Speaking in Phnom Penh at a conference on the issue that included private-sector representatives, So Khun said the initiative would avoid duplication of infrastructure, thereby reducing the sector’s expenses and its potential impact on the Kingdom’s skyline.
“We do not want to see too many antennas dotted along roads in the future,” he said.
The government has given Tower Master Cambodia Co Ltd a 35-year licence to build shared mobile infrastructure across the country. The company is 80 percent owned by an unnamed Malaysian firm, with the remaining 20 percent taken by Ung Veasna, the president of the new firm.
“We hope that the participation and sharing of experiences in using these joint antennas will help boost growth of the economy and improve the country’s telecommunications service quality,” Ung Veasna said at Thursday’s meeting.
The first stage of the process would see the company invest US$20 million to build 100 joint antennas across the Kingdom.
In a bid to raise capacity from the current roughly 2.3 million mobile-phone users to 5.3 million, the Ministry of Posts and Telecommunications (MPTC) plans to build a total of 4,500 antennas, according to documents presented Thursday.
How this plan will be achieved remains hugely controversial within the mobile-phone sector, given that some companies have operated in the Kingdom for years and spent tens of millions of dollars on infrastructure to gain a competitive advantage, whereas others have entered only recently.

**EXPLORE THE MATERIAL:**
(1) Do these statements agree with the text on shared mobile antennas in Cambodia? Answer yes or no for each and quote the words that decide it. (a) Ung Veasna holds the larger share of Tower Master Cambodia Co Ltd. (b) The licence runs for 35 years. (c) The first stage calls for 100 joint antennas.
(2) According to the text on shared mobile antennas in Cambodia, why does the question of how the plan will be achieved remain hugely controversial within the mobile-phone sector? Explain in one to three sentences.

**DATA BLOCK:**
Ba5Sb2OS (P4/mmm, No. 123) | ML-r2SCAN+rVV10 | electron effective mass: 0.3 electron masses
C15H19AuClN3O (P-1, No. 2) | ML-r2SCAN+rVV10 | electron effective mass: 6 electron masses
KTcHCl6 (P1, No. 1) | ML-r2SCAN+rVV10 | electron effective mass: 14 electron masses
RaAg2GeTe2Fe2 (C2, No. 5) | ML-r2SCAN+rVV10 | electron effective mass: 1.7 electron masses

**ANSWERS FOR THIS EXERCISE:**
(1)
(a) No: "The company is 80 percent owned by an unnamed Malaysian firm, with the remaining 20 percent taken by Ung Veasna".
(b) Yes: "a 35-year licence to build shared mobile infrastructure across the country".
(c) Yes: "The first stage of the process would see the company invest US$20 million to build 100 joint antennas across the Kingdom."

(2) Some companies have operated in the Kingdom for years and spent tens of millions of dollars on infrastructure to gain a competitive advantage. Others have entered the sector only recently.